*** SUPPLIED PASSAGE Section Begins ***

The Art of Debugging: fine-tuning the previous Fortran analysis


I’ve been studying that buggy Fortran code for a while, and I’ve come to such a new approach. My previous analysis concerning that segmentation fault was right. In fact, gdb was completely plain: the error was due to a wrong matrix-addressing. That i1 variable got this value: 32767, which was clearly out-bounds for that agetab matrix definition. There, the segmentation fault. However, the idea of adding a write() call inside the wdcoolco_ subroutine and how that changed completely the program’s behaviour was not precisely accurate. Okay, I made a mistake. It had nothing to do with the segment sections of our buggy Fortran code. But it could perfectly be!

So, I’ve been studying the assembly code for that subroutine. And I’ve discovered something making actual sense, after all. Below, I’m going to discuss all about it.

Assembly-to-Fortran mapping

First of all, let’s discuss the relationship between Fortran and assembly code. We do know we had a segmentation fault right here:

Program received signal SIGSEGV, Segmentation fault.

*** SUPPLIED PASSAGE Section Ends ***

=== ABOUT THIS EXERCISE ===
Use the supplied passage on debugging Fortran code to answer these questions.
1. What value did the variable i1 get?
2. Inside which subroutine was the write() call to be added?
3. Which signal did the program receive?

*** AVAILABLE DATA Section Begins ***

Formula; Space group; System; Functional; Remark; Result
Sc2ZrMoO8; Cmmm; N on O's site, in the growth that favours it most; ML-r2SCAN with HSE06 band edges; further charges may be stable; defect formation energy E^f for a mid-gap Fermi level 3.07 eV
Sr5O2(SbO3)(SbO4); P1; (001) surface; ML-r2SCAN; -; surface energy σ 0.59 J/m^2
LiGaTe2; I-42d; -; ML-r2SCAN+rVV10; -; static relative permittivity 9.0
cubic KBr(100) contacted by C15 HfMo₂(100); -; -; ML-r2SCAN+rVV10 with HSE06 band edges; this method failed a lab check; n-type Schottky barrier 0.96 eV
A fitted model's guesses for real and hypothetical materials

Calculations on Se0.46Te0.44Ge0.1 glass with ML-r2SCAN+rVV10 (remark: a learned potential made the glass) yield an energy of formation of 0.02 eV per atom.

Calculations on LuBiTe in P4/nmm, tetragonal with ML-r2SCAN meta-GGA yield a formation energy from the elements of -1.00 eV per atom.

With ML-r2SCAN meta-GGA, we obtain for Y2Sc4Zn5Ga12 in C2, monoclinic a predicted energy gap of 0.00 eV.

Calculations on Mg_Si in Ag2ZnSiS4 in Pmn21, orthorhombic (at the defect's most favorable μ limit) with ML-r2SCAN with HSE06 band edges (remark: further charges may be stable) yield a defect formation enthalpy with the Fermi energy at midgap of 1.04 eV.

With ML-r2SCAN meta-GGA, we obtain for Ba2B5 in C2/c, monoclinic a B_0 of 48.4 GPa.

Calculations on ordered Al0.75Ga0.25Sb0.5As0.5 in P-1, triclinic with ML-r2SCAN+rVV10 yield an effective mass of holes of 0.38 m_0.

With ML-r2SCAN meta-GGA, we obtain for a (130) slab of SnPt2Al in Cmcm, orthorhombic a chlorine adsorption energy calculated with the r²SCAN functional of -1.44 eV.

With ML-r2SCAN meta-GGA, we obtain for a (0001) slab of Eu6AgGe2 in R-3m, rhombohedral a work function Φ of 2.60 eV.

Estimates, from a fitted model

Columns: ML-estimated total thermal conductivity [W m⁻¹ K⁻¹]; ML-estimated Debye temperature θ_D [K]; ML-estimated ΔH_f [eV/at.]; ML-estimated atomic volume Ω [Å³ per atom]; ML-estimated melting temperature T_m [K]
Hf₄As₃ [Cm, #8] is 5.0 281 -1.04 18.97 2329
KYSiS₄ is 1.6 261 -1.66 24.5 1323
Ir₀.₆₇S₁.₆Te₀.₄ is 6.4 302 -0.43 18.83 1320
RhF2 is 15 310 -1.64 12.46 1231
AuSiTi is 7.3 348 -0.55 15.75 1722
Ga4TeS8 is 1.5 253 -0.69 23.6 1110
CuBiSI2 is 0.57 149 -0.36 29.1 796
ZrCoP is 10 529 -1.19 13.98 2137
P₂S₃ [P2₁2₁2₁, #19] is 2.8 222 -0.26 23.4 564
Rb₂AgSb is 0.8 133 -0.41 37.2 852
Na₂Zn₃O₄ [C2/c, #15] is 5.0 404 -1.72 12.72 1431
Ba₀.₉₂Ca₀.₀₈ZrGe₃O₉ is 2.2 415 -2.59 15.16 1817
CoO₁.₈S₀.₂ is 4.2 454 -1.42 10.96 1464
YBS3 is 2.4 352 -1.46 19.41 1360
ZnSn0.98Mg0.02PAs is 3.6 311 -0.28 23.8 1111
AgInGa₄Se₈ is 1.3 219 -0.66 25.2 1207
AgSe₂ is 5.9 186 -0.08 22.7 802
Na₂TiO₃ is 2.9 469 -2.68 13.04 1273
Yb2Zr2S7 is 1.3 288 -1.98 21.8 1709
Sc₀.₁₆Ga₀.₈₄N [P6₃mc, #186] is 15 591 -0.90 11.81 2152
Gd₂Er₂Lu₂Ge₆O₂₁ is 2.9 402 -2.90 13.37 1922
Nb5Se2 is 9 345 -0.51 17.80 1918
TiAs₂ [C2/m, #12] is 5.9 443 -0.70 16.87 1525
TlCrTe₂ is 1.1 160 -0.38 27.6 1106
Q: What does ML-r²SCAN+rVV10 give for amorphous S92Al8 oxide (remark: a learned potential made the glass)?
A: The elastic modulus is 41.4 GPa.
Formula & Functional & Remark & ΔE_form [eV atom⁻¹] \\
\hline
amorphous Ga22Se78 & ML-r²SCAN+D3 & a learned potential made the glass & -0.24 \\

Estimates, from a fitted model

# ML-estimated band gap [electron volts]; ML-estimated total thermal conductivity [W/(m K)]
SrAl₂TlSbTe₆ 1.2 0.380
K₂Mg₃(SeO₃)₄ 5.4 1.86
Li₂Sn₀.₄₁Ge₀.₅₉S₃ 3.0 2.96
RbTbCdTe₃ 1.8 0.76
F2 6.1 2.33
Ta₄InO₈ 0.44 2.60
Ba₃GeBr₂ 1.0 0.80
Ag2ZrCl2(SeO3)2 3.2 0.73
Mn0.98Co0.02Se 3.1 3.95
Sr₆Ta₁.₈₄Nb₀.₁₆O₁₁ 4.4 1.78
Y₂SnTe₄ 0.62 0.97
GeSb₄Se₇ 0.79 0.73
Cu₀.₈₈Ag₀.₁₂AuSe₄ 0.56 1.44
Cd0.3Hg0.7BrCl 3.4 0.400
Ba2TiPdO6 1.8 3.24
HfTeO 1.2 3.92
KCe(ClO₃)₄ 4.0 1.65
Dy3Al0.125Y0.375GeS7 2.4 1.09
InAs₀.₉₇N₀.₀₃ 0.35 11.9
Rb₂PdBr₄ (rubidium tetrabromopalladate) 1.8 0.95
Na₂Gd₁.₄Tm₀.₆Ti₃O₁₀ 3.5 1.54
Pb₀.₃₆Cd₀.₀₄Ca₀.₃Sr₀.₃MoO₄ 3.4 1.78
ZnHg₃.₆Be₀.₄S₅ 1.3 0.75
Mg₀.₉₄Co₀.₀₆O 5.0 13.4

Cu3 Pd2 Pt4 [#156] by ML-r²SCAN -> intensity reflection coefficient at 650 nm 72 %
Zn3Sn4Ge8Pd6 [P-42m] by ML-r²SCAN -> intensity reflection coefficient at 650 nm 65 %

# Estimates from a network trained on simulations for materials that may not exist

[ML-HSE] Y6S5Sb (C2/m): estimated energy gap = 0.00 eV
[ML-GW (G0W0 from HSE06)] Ca2PaP3 (I-42d): estimated energy gap = 1.68 eV
[ML-HSE] triclinic SrHg7Zn8S16 (strontium mercury zinc sulfide) (P1, No. 1): estimated energy gap = 1.81 eV
[ML-HSE] trigonal Sr9Y2O12 (strontium yttrium oxide) (P-3m1, No. 164): estimated energy gap = 4.92 eV
[ML-HSE] trigonal CoGeIrO6 (P-31c, No. 163): estimated energy gap = 0.76 eV
[ML-HSE] rhombohedral SiNF (R3m, No. 160): estimated energy gap = 6.41 eV
[ML-HSE] trigonal intermetallic BiRu2Pd6 (P-31m, No. 162): estimated energy gap = 0.00 eV
[ML-HSE] triclinic MgMn5Ti(AsO4)6 (P1, No. 1): estimated energy gap = 2.11 eV
[ML-HSE] monoclinic Hf12O23 (hafnium oxide) (C2, No. 5): estimated energy gap = 2.68 eV
[ML-HSE] monoclinic Rb5InO4 (rubidium indium oxide) (C2/m, No. 12): estimated energy gap = 2.75 eV
[ML-HSE] tetragonal PbMg7Hg4Zn4S16 (I-4, No. 82): estimated energy gap = 1.60 eV
[ML-HSE] C8H6AgF6N4P (Fdd2): estimated energy gap = 3.50 eV
[ML-HSE] monoclinic NaLi4ScVBiO9 (C2, No. 5): estimated energy gap = 3.35 eV
[ML-HSE] Ra6Sr2CaTi6O21 (I4/mmm): estimated energy gap = 3.23 eV
[ML-HSE] orthorhombic LiAcVN3 (lithium actinium vanadium nitride) (Cmcm, No. 63): estimated energy gap = 1.28 eV
[ML-HSE] orthorhombic Cs2SeO3 (Pban, No. 50): estimated energy gap = 5.65 eV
compound & symmetry & system & method & remark & result \\
\hline
ZrO$_{2}$ with a CoSi$_{3}$ overlayer & - & - & ML-r²SCAN & a learned potential made the glass; this method failed a lab check & effective work function 3.92 eV \\
In$_{0.9375}$Al$_{0.0625}$As$_{0.1875}$P$_{0.8125}$/In$_{0.1875}$Al$_{0.375}$Ga$_{0.4375}$Sb heterojunction (substrate: InP(110)) & - & - & ML-HSE06 + spin-orbit coupling & this method failed a lab check & valence band lineup (In$_{0.9375}$Al$_{0.0625}$As$_{0.1875}$P$_{0.8125}$ measured from In$_{0.1875}$Al$_{0.375}$Ga$_{0.4375}$Sb) -1.18 eV \\
Ge$_{4}$TeSe$_{3}$ & Pmn2$_{1}$, no. 31 & - & ML-r²SCAN+rVV10 & - & hole mass 0.227 mₑ \\
K2MgHfS4 & P2/m & interstitial H, in the growth that favours it most & ML-r²SCAN+rVV10 with HSE06 band edges & further charges may be stable & energy of defect formation with the Fermi level at the gap centre 1.13 eV \\
niobium dihydride & Fm$\bar{3}$m, no. 225 & - & ML-r²SCAN & - & bulk modulus 195 GPa \\
CaMo$_{4}$Te$_{3}$Re$_{4}$O$_{27}$ (010) surface & Pmc2$_{1}$, no. 26 & - & ML-r²SCAN & - & work function Φ 5.91 eV \\
non-crystalline B$_{12}$N$_{21}$P$_{67}$ (mass density 2.555 g cm⁻³) & - & - & ML-r²SCAN & a learned potential made the glass & ε$_{s}$ 15.7 \\
Hf(0001) on SiO2(110) (rutile structure) & - & - & ML-r²SCAN+rVV10 with HSE06 band edges & - & φ$_{Bn}$ 3.30 eV \\
KAu$_{3}$SnSi$_{2}$Te$_{6}$ & P4$_{2}$cm, no. 101 & - & ML-r²SCAN & - & direction-averaged coefficient of linear thermal expansion (CLTE) at room temperature 21.0 10⁻⁶/K \\
MgS0.875Te0.125/Zn0.0625Mg0.9375Se on GaAs(001) & - & - & ML-HSE06 + spin-orbit coupling & this method failed a lab check & valence band lineup (MgS$_{0.875}$Te$_{0.125}$ measured from Zn$_{0.0625}$Mg$_{0.9375}$Se) 0.13 eV \\
Na$_{3}$Ca$_{2}$RuO$_{6}$ & P2$_{1}$, no. 4 & - & ML-r²SCAN & without LO-TO splitting & maximum zone-center phonon frequency (no LO-TO splitting) 642 1/cm \\
non-crystalline La$_{0.3}$Y$_{0.28}$Zr$_{0.23}$Sr$_{0.19}$O$_{x}$N$_{y}$ (N/(N+O) = 0.31) & - & - & ML-r²SCAN+rVV10 & a learned potential made the glass & formation energy E$_{f}$ -2.92 eV/atom \\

Predictions of a model fitted to DFT for possibly hypothetical materials.

With ML-r²SCAN, we obtain for Fr₂RbGaF₆ (Fm3̄m, no. 225) an effective mass of electrons of 0.42 m0.
Calculations on Ge23H14O (P-1) with ML-r2SCAN+rVV10 yield an effective mass of electrons of 0.40 m0.
Calculations on Ba2YPaO6 (Fm-3m) with ML-r2SCAN+rVV10 yield an effective mass of electrons of 16.9 m0.
Calculations on Ba₃Lu₂Zn₅O₁₁ (F4̄3m, no. 216) with ML-r2SCAN+U yield an effective mass of electrons of 0.38 m0.
With ML-r2SCAN+rVV10, we obtain for CsLaSiSe₄ (P2₁, no. 4) an effective mass of electrons of 1.46 m0.
With ML-r²SCAN, we obtain for Na₂BaTa₂O₇ (Cmcm, no. 63) an effective mass of electrons of 0.53 m0.
With ML-r2SCAN+U, we obtain for Ba₂NiZrO₆ (Fm3̄m, no. 225) an effective mass of electrons of 0.77 m0.
With ML-r2SCAN+rVV10, we obtain for Ag(PF₆)₂ (P1̄, no. 2) an effective mass of electrons of 17.6 m0.
With ML-r2SCAN+rVV10, we obtain for TlYS₂ (R3̄m, no. 166) an effective mass of electrons of 0.95 m0.
With ML-r²SCAN, we obtain for Li2TiS3 (Fddd) an effective mass of electrons of 1.12 m0.
Calculations on NiMoO₄·H₂O (C2/c, no. 15) with ML-r2SCAN+U yield an effective mass of electrons of 4.2 m0.
Calculations on Cs2BaPa2O7 (I4/mmm) with ML-r²SCAN yield an effective mass of electrons of 18.8 m0.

ML estimates for known or invented materials (not calculations)

| compound | theory | remark | electron injection barrier [eV] |
|---|---|---|---|
| Pm-3m LuPd(100)/Fd-3m C(100) stack | ML-r2SCAN+rVV10 with HSE06 band edges | this method failed a lab check | 4.29 |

Machine-learning estimates for known or invented materials:

The (1 3 0) facet of zirconium digermanide (ZrGe2) (Cmcm, no. 63) was studied in ML-r2SCAN+rVV10, where its work function φ equals 4.27 eV.

Within ML-r2SCAN+D3, glassy Se-Ge-As (28 at.% Ge and 12 at.% As, balance Se) (remark: a learned potential made the glass) is found to have a formation energy per atom of -0.13 eV/atom.

melt-quenched amorphous W-P-Ni (19 at.% P and 17 at.% Ni, balance W) was studied in ML-r²SCAN (remark: a learned potential made the glass), where its formation energy per atom equals 0.10 eV/atom.

Titanium dissolved at low concentration in niobium (Nb) (Im-3m, no. 229) was studied in ML-r²SCAN, where its enthalpy of solution from the pure element equals 0.20 eV.

Within ML-r²SCAN, HfPdIn (P-62m) is found to have a shear modulus μ of 57 GPa.

glassy Sn-Al-O (cation ratio Sn:Al = 85:15) was studied in ML-r2SCAN+rVV10 (remark: a learned potential made the glass), where its formation energy per atom equals -1.91 eV/atom.

Within ML-r2SCAN+rVV10, Pb2AcIBrF5 (P-1, no. 2) is found to have a mh* of 1.20 m_e.

Within ML-HSE06 with spin–orbit coupling, In0.375Al0.625As/In0.8125Al0.1875As, (001) orientation, at the in-plane lattice constant of AlAs0.375Sb0.625 (remark: this method failed a lab check) is found to have a valence-band edge of In0.375Al0.625As above that of In0.8125Al0.1875As of -0.12 eV.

| Compound | Space group | Case | Functional | Remark | CBM depth below vacuum [eV] |
|---|---|---|---|---|---|
| (1-11)-oriented RbSmSeS surface | P1 | from the bulk band edges | ML-r2SCAN+rVV10 | 4f levels left out | 2.4 |
| (10-10)-oriented calcium thioaluminate surface | P63 | from the bulk band edges | ML-r²SCAN | - | 2.9 |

*** AVAILABLE DATA Section Ends ***

=== OUTPUT ===
1. It got the value 32767.
2. It was to be added inside the wdcoolco_ subroutine.
3. The program received signal SIGSEGV, a segmentation fault.